A real ribsticker. It took Chris a while to crack this one, but he’s got the recipe pretty much perfect and it’s so much better than the stuff in the Unox tins we used to bring back from NL!
- 500g split peas
- 500g of bacon spare ribs, or two small ham hocks
- 100g streaky unsmoked bacon
- 1 horseshoe-shaped smoked sausage (rookworst) – Mattessons brand is the best known in the UK
- 2 large onions
- 1 large carrot
- 1 celeriac
- 2 potatoes
- 1 small head celery
- 2 litres water
Rinse the split peas in a sieve. They don’t need soaking. Put the 2 litres of water, the peas, the ribs or hamhocks and the bacon into a big pan and bring gently to the boil. Skim off the floating scum, pour off the water, rinse again and put the peas and meat back onto the heat with 2 litres of clean water. Let them simmer gently while you get on with preparing the vegetables. Peel and dice the celeriac and potatotes and the carrot, and peel and chop the onion finely. Add all the vegetables except the celery to the pan and let it all simmer very gently for about 2 hours.
Take the meat out of the pan, remove the rind and bones, and cut the meat into small pieces. Return it to the pan with the finely chopped celery, and the chopped smoked sausage. Add salt and pepper to taste before serving (it probably won’t need any salt).
This freezes very well, but make sure that you reheat it GENTLY or you’ll get exploding pea soup splashes all over your kitchen.
First discovered in Delia Smith’s excellent book “Frugal Food”, but edited to save a bit of cooking time, cut down on the number of pans used, and to make more sauce! Serves 4, but it’s worth doubling up the quantities and freezing half, as it’s a very useful thing to have in reserve for a quick tea.
- 500g sausages (about 2 sausages per person)
- 175g green or Puy lentils
- 1 large onion, finely chopped
- 1 clove garlic, finely chopped
- 1 tablespoon olive oil
- 2 x 400g tins of chopped tomatoes
- 1 teaspoon sugar
- 1 teaspoon dried thyme
- 1 bayleaf
- salt and black pepper
Rinse the lentils and put them in a saucepan with 1 litre of cold water.
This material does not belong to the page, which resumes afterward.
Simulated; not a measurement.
{"formula": "BaO", "space_group": "Fm-3m", "property": "a first look at the phonon spectrum and its stability", "method": {"name": "harmonic phonons in a learned potential, starting from the crystal as relaxed in r²SCAN", "program": "the learned potential PET-MAD", "settings": {"potential": "PET-MAD"}, "run_in": "PET-MAD", "by_quantity": ["standard entropy: PET-MAD, harmonic, on a structure that the potential relaxed and DFT didn't, at 298 K", "heat capacity: PET-MAD, harmonic, at constant volume, on a structure that the potential relaxed and DFT didn't, at 298 K", "highest phonon at Γ without LO–TO splitting: PET-MAD, harmonic, on a structure that the potential relaxed and DFT didn't"], "in_general": "The potential, and not DFT, relaxes the crystal. Force constants come from moving each atom in a supercell. A potential has no electric fields or spins, so the LO–TO splitting is missing. In PET-MAD, 14 of 217 non-magnetic crystals known at room temperature have imaginary modes, and nine in ten of the stable ones' entropies lie within 8% of measured ones (CRC Handbook; Robie and Hemingway, 1995). The potential gives the forces, and no DFT is run. Our own scripts relax the crystal, and find the force constants and frequencies at the calculated wavevectors. phonopy interpolates, and the scripts sum over its modes."}, "notes": ["Harmonic phonons in the learned potential PET-MAD, which learned r²SCAN, from moving each atom in a supercell at least 19 Å across. The potential itself relaxed the crystal, to 21.27 Å³ per atom, and every value here is for that structure, which DFT didn't relax. The potential has no electric fields, so a polar insulator's LO–TO splitting is missing, and the top of its spectrum may be too low.", "Dispersion: every mode's frequency in cm⁻¹ along three lines from Γ, in the reciprocal axes of the conventional cell, up to the wave that doubles the primitive cell. A point with * is interpolated."], "structure": {"cell": {"a": 5.544}, "sites": [["Ba", "4a", 0, 0, 0], ["O", "4b", 0.5, 0.5, 0.5]], "relaxed_in": "r²SCAN", "starting_structure": "a measured one from the Crystallography Open Database"}, "values": {"has_no_imaginary_phonon_by_a_learned_potential": true, "lowest_optical_phonon_at_Γ_(negative_if_imaginary)_by_a_learned_potential_in_cm⁻¹": 121, "highest_phonon_at_Γ_without_the_LO_shift_by_a_learned_potential_in_cm⁻¹": 121, "lowest_phonon_among_the_waves_that_double_the_cell_(negative_if_imaginary)_by_a_learned_potential_in_cm⁻¹": 61, "most_imaginary_phonon_(negative_or_0_if_there_is_none)_by_a_learned_potential_in_cm⁻¹": 0, "top_of_the_phonon_spectrum_by_a_learned_potential_in_cm⁻¹": 405, "mean_phonon_frequency_by_a_learned_potential_in_cm⁻¹": 161, "ratio_of_the_lowest_phonon_gap's_upper_edge_to_its_lower_(1_if_there_is_no_gap)_by_a_learned_potential": 1, "zero-point_energy_by_a_learned_potential_in_meV_per_atom": 29.9, "vibrational_entropy_at_298_K_by_a_learned_potential_in_J/(K·mol_of_atoms)": 35.9, "harmonic_heat_capacity_at_298_K_by_a_learned_potential_in_J/(K·mol_of_atoms)": 23.4}, "notes_on_the_results": {"notes": ["Stability: no mode is imaginary at the wavevectors that were calculated, and the interpolation finds none between them, though it can miss a weak instability to a uniform strain.", "At Γ the optical modes are at 121 (×3) cm⁻¹. The whole spectrum's top is 405 cm⁻¹.", "On the zone's boundary, where a wave doubles the cell, the lowest mode at each point is 61 cm⁻¹ at L and 83 cm⁻¹ at X. The softest has 100% of its kinetic energy on Ba, and moves the atoms mostly across the wavevector. Ba moves furthest.", "The spectrum has no gap wider than 6 cm⁻¹.", "The mean frequency is 161 cm⁻¹. By element it is 94 for Ba and 228 for O. At 298 K the root-mean-square displacement along one axis is 0.094 Å for Ba and 0.113 Å for O.", "The zero-point energy is 29.9 meV per atom, and the vibrational free energy, with it, is −29 meV per atom at 298 K, −170 at 600 K and −417 at 1000 K. At 298 K the entropy is 35.9 and the heat capacity at constant volume 23.4 J/(K·mol of atoms), which is 94% of 3R. These leave out anharmonicity, thermal expansion and any part of the electrons or spins.", "Along (ζ, 0, 0), ζ = 0: 0 (×3), 121 (×3); ζ = 1/4*: 44 (×2), 61, 149 (×2), 318; ζ = 1/2: 62 (×2), 109, 143 (×2), 338; ζ = 3/4*: 77 (×2), 127, 138 (×2), 265; ζ = 1: 83 (×2), 128, 140 (×2), 212.", "Along (ζ, ζ, 0), ζ = 0: as above; ζ = 1/4: 40, 51, 90, 141, 169, 391; ζ = 1/2: 60, 91, 134, 176, 208, 348; ζ = 3/4: 77, 114, 119, 181, 203, 258; ζ = 1: 83 (×2), 128, 140 (×2), 212.", "Along (ζ, ζ, ζ), ζ = 0: as above; ζ = 1/8*: 34 (×2), 59, 148 (×2), 306; ζ = 1/4*: 51 (×2), 105, 184 (×2), 400; ζ = 3/8*: 58 (×2), 150, 206 (×2), 380; ζ = 1/2: 61 (×2), 163, 215 (×2), 381."]}, "run_times": {"this_calculation": ["The learned potential PET-MAD, relaxation, and finite-displacement phonons in a supercell (256 atoms, 12 displacements): 23 s on 4 vCPUs (AMD EPYC).", "phonopy, phonon spectrum and thermal properties from given force constants (2 atoms): 3 s on 4 vCPUs (AMD EPYC).", "phonopy, phonon dispersion from given force constants (2 atoms): 2 s on 4 vCPUs (AMD EPYC).", "Together these used 1.9 vCPU-minutes."]}}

Bring them to simmering point and let them cook gently for about 30 minutes. Meanwhile, fry the sausages in a separate deep lidded casserole pan in the oil until they are coloured (this will be the pan that everything gets bunged into at the end). If you are using veggie sausages, you might need a bit more oil as they don’t have the fat content of the meaty ones. Take the sausages out, drain the fat back into the big pan, and add the onions and garlic and let them soften over a low-ish heat for about 10 minutes. Then add the tomatoes, sugar, thyme and bayleaf, plus some fresh ground black pepper, and add the sausages back into the tomato mixture. Simmer it all gently without a lid until it reduces a bit. Your lentils should be cooked by now, so drain them (keep the cooking liquid) and add them to the big pan. Stir it all together and let it simmer again, this time with the lid on, for another 20 minutes or so. If it looks a bit dry, add some of the lentil cooking liquid. Taste and add pepper and salt if necessary before serving. If you want to bulk it out you can serve it with something carb-y to mop up the juices – couscous or mashed potato are my favourites, but pasta or polenta would work too.
It ain’t Christmas unless this is on the table. If I could just think of a way to fashion it into the shape of a turkey we wouldn’t have to serve anything else.
- 50g butter
- 700g cooked and peeled chestnuts
- 120g good quality pork sausagemeat
- 120g gammon, cut into small chunks
- 1 tablespoon of brandy (but I reckon you should put in a LOT more than this)
- 2 tablespoons plain flour
- 500mls hot stock – chicken or vegetable
- Ground black pepper to taste
Melt the butter in a big frying pan and sauté the sausagemeat and the gammon, breaking up the sausagemeat into small chunks. Remove from the pan, leaving all the buttery juices behind. Add the chestnuts and cook them over a medium heat until they catch a bit at the edges. Break them up a bit with a spoon so some are whole and some are in pieces. Add more butter if necessary. Remove the chestnuts from the pan and keep them on one side with the cooked sausagemeat and gammon. Add the flour to the butter in the pan and make a roux, adding more butter if necessary. Cook for a couple of minutes, then pour in the brandy, then the hot chicken stock, and cook until the sauce is quite thick. Add the chestnuts, sausage and gammon back into the pan and stir until everything is combined. Season with black pepper (it won’t need much salt, if any, because of the gammon and sausage). Put into an ovenproof dish and bake in the oven with the roast, for about half an hour.
(This recipe was taken from a Woolworths cookery book bought in the 1960s by Auntie Christine, and kidnapped by my mum Ann, never to be returned!)